Asking Price: $2.9 million.
Maintenance: $3,432.95.
Broker: Amy Tucker Meltzer, Sloane Square.
If family-size apartments are so coveted, why hasn’t this superbly renovated postwar co-op—cobbled together from three separate spaces—sold?
Jacky Teplitzky, Prudential Douglas Elliman: “There’s a lot of demand for
two- and three-bedrooms, but when you get to the four-bedrooms, buyers usually want
to live in a prewar east of First Avenue,” she says. Still, “the maintenance is reasonable . . . and there’s a good separation between
the bedrooms and the entertaining space.”
Her assessment: $2.7 million.
Katie Rosenberg, Warburg Realty:
“The living room is open, and the kitchen’s well done,” says Rosenberg, who also likes the glass transoms above some of
the doorways. But the apartment meanders: “You lose track of where you are.”

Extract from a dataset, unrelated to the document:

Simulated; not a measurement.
{"formula": "NaTmS2", "space_group": "R-3m", "property": "phonon spectrum", "method": {"name": "harmonic phonons by finite displacements in r²SCAN", "program": "Our DFT code for the forces and phonopy 4.13 for the interpolation, with our own scripts for the force constants and sums", "known_error": "In our tests of r²SCAN on insulators without moments, the highest optical frequency at Γ, without any longitudinal shift, was typically 1.3% from the measured one (91 crystals) and the entropy at 298 K 1.2% (62), with nine in ten within about 6 and 4%, but one soft polar mode was 30% too low."}, "notes": ["The force constants are from frozen waves at 8 distinct wavevectors, on a superlattice that is at least 15 Å across.", "The LO–TO splitting is from Born charges and ε∞ found by perturbation theory in our DFT code with r²SCAN.", "The optical frequencies at Γ are without the shift of the longitudinal modes.", "The sums over the modes are given whether or not the crystal survives to each temperature, and leave out anharmonicity and thermal expansion.", "The sums also lack the part of the 4f electrons that are held in the core.", "An instability between the calculated wavevectors could be missed, as could a weak one to a uniform strain.", "The Debye temperature is that of a Debye spectrum with the same mean frequency, and can lie far from the usual one, which rests on the sound waves.", "The dispersion's lines are in the reciprocal axes of the conventional cell, and run from Γ up to the wave that doubles the primitive cell. A point with * is interpolated, which is least sure for the lowest branches, and can make a real mode imaginary. At ζ = 0 the longitudinal modes have their shift for that direction.", "Wavevectors q are in the reciprocal axes of the conventional cell.", "Our tests of these vibrations against measurement had no crystal with a partly filled 4f shell in the core.", "The remaining notes are on the crystal's structure and ground state.", "Tm is calculated as trivalent, with its 4f electrons held in the core, so their moment and levels are left out. Its PAW file is pslibrary's, regenerated with an added f projector that was set by agreement with VASP.", "Tm's empty 4f level may really lie below the conduction band, and narrow the gap.", "The gap in r²SCAN is usually too narrow, unless a real 4f level lies inside it."], "caution": "The crystal's structure or ground state is in some doubt; see the notes after the results.", "values": {"has_imaginary_modes": false, "highest_frequency_cm-1": 315, "optical_frequencies_at_gamma_cm-1": [122, 122, 188, 192, 192, 223, 223, 248, 288], "highest_longitudinal_frequency_at_gamma_cm-1": 315, "frequencies_at_zone_boundary_cm-1": {"q = (0, 0, 3/2)": [41, 41, 69, 120, 120, 185, 185, 193, 228, 228, 303, 305], "q = (0, 1/2, 1)": [74, 83, 119, 131, 161, 193, 220, 220, 223, 236, 262, 294], "q = (1/2, 0, 1/2)": [81, 84, 131, 140, 161, 172, 212, 227, 239, 239, 255, 294]}, "dispersion_cm-1": {"(ζ, 0, 0)": {"ζ = 0": [0, 0, 0, 122, 123, 188, 192, 223, 223, 248, 288, 315], "ζ = 3/8*": [78, 80, 125, 130, 164, 169, 207, 222, 228, 254, 258, 298], "ζ = 3/4": [58, 64, 97, 126, 153, 179, 206, 221, 223, 248, 276, 290], "ζ = 9/8*": [49, 53, 68, 120, 130, 185, 189, 222, 225, 228, 290, 304], "ζ = 3/2": [74, 83, 119, 131, 161, 193, 220, 220, 223, 236, 262, 294]}, "(ζ, ζ, 0)": {"ζ = 0": [0, 0, 0, 122, 123, 188, 192, 223, 223, 248, 288, 315], "ζ = 1/6*": [65, 75, 108, 132, 149, 172, 208, 220, 229, 252, 268, 300], "ζ = 1/4": [79, 99, 119, 144, 163, 170, 217, 228, 239, 252, 255, 287], "ζ = 1/3*": [79, 117, 117, 160, 162, 162, 224, 228, 233, 254, 256, 284], "ζ = 1/2": [74, 83, 119, 131, 161, 193, 220, 220, 223, 236, 262, 294]}, "(0, 0, ζ)": {"ζ = 0": [0, 0, 0, 122, 122, 192, 192, 215, 223, 223, 288, 312], "ζ = 3/8*": [16, 16, 25, 122, 122, 191, 191, 212, 224, 224, 290, 311], "ζ = 3/4*": [29, 29, 47, 120, 120, 188, 188, 204, 226, 226, 295, 310], "ζ = 9/8*": [38, 38, 63, 120, 120, 186, 186, 196, 227, 227, 300, 307], "ζ = 3/2": [41, 41, 69, 120, 120, 185, 185, 193, 228, 228, 303, 305]}}, "density_of_states": {"bin_width_cm-1": 20, "percent_of_modes": [0, 1, 2, 10, 5, 5, 10, 4, 11, 4, 8, 18, 9, 4, 8, 2]}, "mean_frequency_cm-1": 182, "mean_frequency_by_element_cm-1": {"Na": 155, "Tm": 108, "S": 233}, "debye_temperature_of_the_mean_frequency_K": 350, "widest_gap_cm-1": 0, "zero_point_energy_meV_per_atom": 33.9, "vibrational_free_energy_meV_per_atom": {"50 K": 33, "100 K": 30, "200 K": 13, "298 K": -15, "600 K": -142, "1000 K": -371}, "vibrational_entropy_J_per_K_mol_atoms": {"50 K": 2.9, "100 K": 9.9, "200 K": 22.6, "298 K": 31.5, "600 K": 48.3, "1000 K": 60.9}, "isochoric_heat_capacity_J_per_K_mol_atoms": {"50 K": 6.0, "100 K": 14.6, "200 K": 21.3, "298 K": 23.2, "600 K": 24.5, "1000 K": 24.8}, "isochoric_specific_heat_at_298_K_J_per_g_K": 0.362, "mean_on_site_force_constant_N_per_m": {"Na": 34, "Tm": 147, "S": 108}, "rms_displacement_along_one_axis_at_298_K_Å": {"Na": 0.127, "Tm": 0.083, "S": 0.087}, "rms_displacement_along_one_axis_at_0_K_Å": {"Na": 0.071, "Tm": 0.034, "S": 0.05}, "rms_displacement_by_axis_at_298_K_Å": {"Na": {"c": 0.118, "perpendicular to c": 0.131}, "Tm": {"c": 0.094, "perpendicular to c": 0.077}, "S": {"c": 0.09, "perpendicular to c": 0.085}}}, "structure": {"cell": {"a": 3.912, "c": 19.817}, "sites": [["Na", "3a", 0, 0, 0], ["Tm", "3b", 0, 0, 0.5], ["S", "6c", 0, 0, 0.2418]], "relaxed_in": "r²SCAN", "starting_structure": "a measured one from the Crystallography Open Database"}, "ground_state": {"method": "r²SCAN", "program": "our DFT code", "energy_above_hull_meV_per_atom": 0, "magnetic_order_without_4f_moments": "none"}, "notes_on_the_results": {"notes": ["The zone's boundary is listed only where a wave doubles the cell. The softest mode there has 80% of its kinetic energy on Tm and 20% on S, and moves the atoms mostly perpendicular to c. Tm moves furthest.", "The spectrum has no gap wider than 6 cm⁻¹.", "The remaining notes are on the crystal's structure and ground state.", "Learned potentials relaxed some other structures of this formula and put them higher, and DFT didn't calculate them, so one may still be lower."]}, "run_times": {"this_property": ["Our DFT code, r²SCAN single point, 19 runs: from 9 s (4 atoms, 256 k-points) to 42 s (8 atoms, 128 k-points) on 4 vCPUs (AMD EPYC), summing to 7.6 min.", "Our DFT code, r²SCAN single point, 15 runs (16 atoms, 64 k-points): 12 to 22 s each on 16 vCPUs (AMD EPYC), summing to 4.0 min.", "Our DFT code, r²SCAN DFPT permittivity and Born charges with their ground state (4 atoms, 108 k-points, 256-point k-mesh for the field's response in a reduced basis, 400-point k-mesh for the sum of the electric susceptibility): 71 s on 4 vCPUs (AMD EPYC).", "phonopy, phonon spectrum and thermal properties from given force constants (4 atoms): 1 s on 4 vCPUs (Intel Xeon).", "phonopy, phonon density of states from given force constants (4 atoms): 2 s on 4 vCPUs (Intel Xeon).", "phonopy, phonon dispersion from given force constants (4 atoms): 2 s on 4 vCPUs (Intel Xeon).", "Together these used 99 vCPU-minutes."]}}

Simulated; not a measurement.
{"formula": "ZnGeP2", "space_group": "P-4m2", "property": "refractive index and optical absorption", "method": {"name": "r²SCAN by independent particles, moved to HSE06's gap, without excitons, local fields, phonons or spin–orbit coupling", "program": "dft", "known_error": "In our tests on 54 crystals with direct gaps over 1.2 eV, it missed the refractive index measured below the gap by 3% on average, while Abbe numbers were about a quarter too high, and absorption near the edge was often only half the measured."}, "caution": "Some of these results are doubtful; see the notes after them.", "structure": {"cell": {"a": 3.806, "c": 5.483}, "sites": [["Zn", "1a", 0, 0, 0], ["Ge", "1c", 0.5, 0.5, 0.5], ["P", "2g", 0, 0.5, 0.247]], "relaxed_in": "r²SCAN", "starting_structure": "a calculated one from the Materials Project"}, "values": {"refractive_index_at_long_wavelengths": 3.18, "electronic_permittivity": 10.1, "refractive_index_at_589_nm": 3.57, "refractive_index_at_589_nm_by_polarisation": {"across c": 3.55, "along c": 3.6}, "birefringence_at_long_wavelengths": 0.07, "birefringence_at_589_nm": 0.049, "abbe_number": null, "onset_of_direct_absorption_at_1_per_μm_eV": 1.25, "onset_above_band_gap_eV": 0.32, "onset_of_direct_absorption_at_10_per_μm_eV": 2.19, "direct_absorption_at_589_nm_per_μm": 7.5, "efficiency_of_an_ideal_solar_cell_0.5_μm_thick_by_direct_absorption_percent": 22.7}, "measured": ["Measured on ZnGeP2 (chalcopyrite, I-42d): electronic permittivity 10.07.", "Measured on ZnGeP2 (I-42d): refractive index 3.14 (at 2300 nm).", "Measured on ZnGeP2 (I-42d): refractive index 3.3357 (at 800 nm, in the basal plane, prism).", "Measured on ZnGeP2 (chalcopyrite, I-42d): refractive index 3.11 (single crystal, at 10600 nm, along c).", "Measured on ZnGeP2 (chalcopyrite, I-42d): refractive index 3.09.", "Measured on ZnGeP2 (I-42d): refractive index 3.149 (at 2000 nm, in the basal plane).", "Measured on ZnGeP2 (I-42d): refractive index 3.11 (single crystal, at 10600 nm, along c, 293 K).", "Measured on ZnGeP2 (chalcopyrite, I-42d): refractive index 3.1 (mid-infrared).", "Measured on ZnGeP2 (I-42d): refractive index 3.23 (single crystal, at 1060 nm, in the basal plane, 293 K).", "Measured on ZnGeP2 (I-42d): size of the birefringence 0.039 (single crystal, positive (ne > no)).", "Measured on ZnGeP2 (chalcopyrite, I-42d): size of the birefringence 0.04 (approximate)."], "ground_state": {"method": "r²SCAN", "program": "dft", "energy_above_hull_meV_per_atom": 28, "magnetic_order": "none"}, "notes_on_the_results": {"notes": ["Every transition is moved up by 0.49 eV, which makes the least direct gap 1.12 eV, as in HSE06. The band gap in HSE06 is 0.93 eV, and without phonons nothing is absorbed between the two.", "The transition across r²SCAN's least direct gap, at Γ, is allowed: its Kane energy 2|p|²/m is 2.44 eV, as a mean over polarisations (3.7 across c and 0.00 along c). That is summed over the 2 transitions within about 0.03 eV of the lowest.", "Some polarisation reaches 1 per μm at 1.17 eV, and at 1.39 eV all of them do, a spread of 0.22 eV. By axis, it is first reached at 1.17 eV across c and 1.39 eV along c.", "Up to 8 eV, the mean ε₂, smoothed, has a peak of 24 at 5.0 eV.", "Light of 589 nm lies above the direct gap, so the index there is the real part of a complex one, which we haven't tested and which can change fast with the wavelength. The mean index rises by 0.0395 from 656 to 486 nm, for an Abbe number of 65.0, which doesn't count, since the crystal absorbs at or near those wavelengths.", "Sunlight (AM1.5G) offers 51.7 mA/cm² above the band gap of 0.93 eV, of which a film 500 nm thick on a mirror, with no reflection at its front, absorbs 38.7 by direct transitions. With only the radiative loss of a perfect absorber with that gap, a film's efficiency would be 22.7%.", "The onsets share the error of HSE06's gap. In our tests on 27 semiconductors to which it gave under 1 eV, HSE06 missed the measured gap by 0.2 eV on average.", "The remaining notes are on the crystal's structure and ground state.", "The crystal lies 28 meV per atom above another structure of this formula, a measured one (COD 2310649) in space group I-42d.", "In r²SCAN, a gap as narrow as this crystal's is often half the real one, or less."]}, "run_times": {"this_property": ["HSE06 single point with band energies (4 atoms, 245 k-points, bands at 2 k-points): 13 s on 16 vCPUs (AMD EPYC).", "r²SCAN single point with independent-particle optics, 2 runs (4 atoms, 392 k-points): 5 s (1 k-point for the optics, 7 empty bands) and 45 s (17 empty bands) on 4 vCPUs (AMD EPYC).", "Together these used 6.8 vCPU-minutes."]}}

Her assessment: $2.7 million.
Darin Rubell, RP Miller & Associates: “It’s mazy, and that’s the problem
with some combined apartments. If you need space, you may need to compromise on that,” Rubell says. But the building only requires a 25 percent down payment: “Most co-ops don’t allow that,” he points out, “which makes it appealing to more buyers.”
His assessment: $2.8 million (to be reduced to $2.69 million if it doesn’t sell within weeks).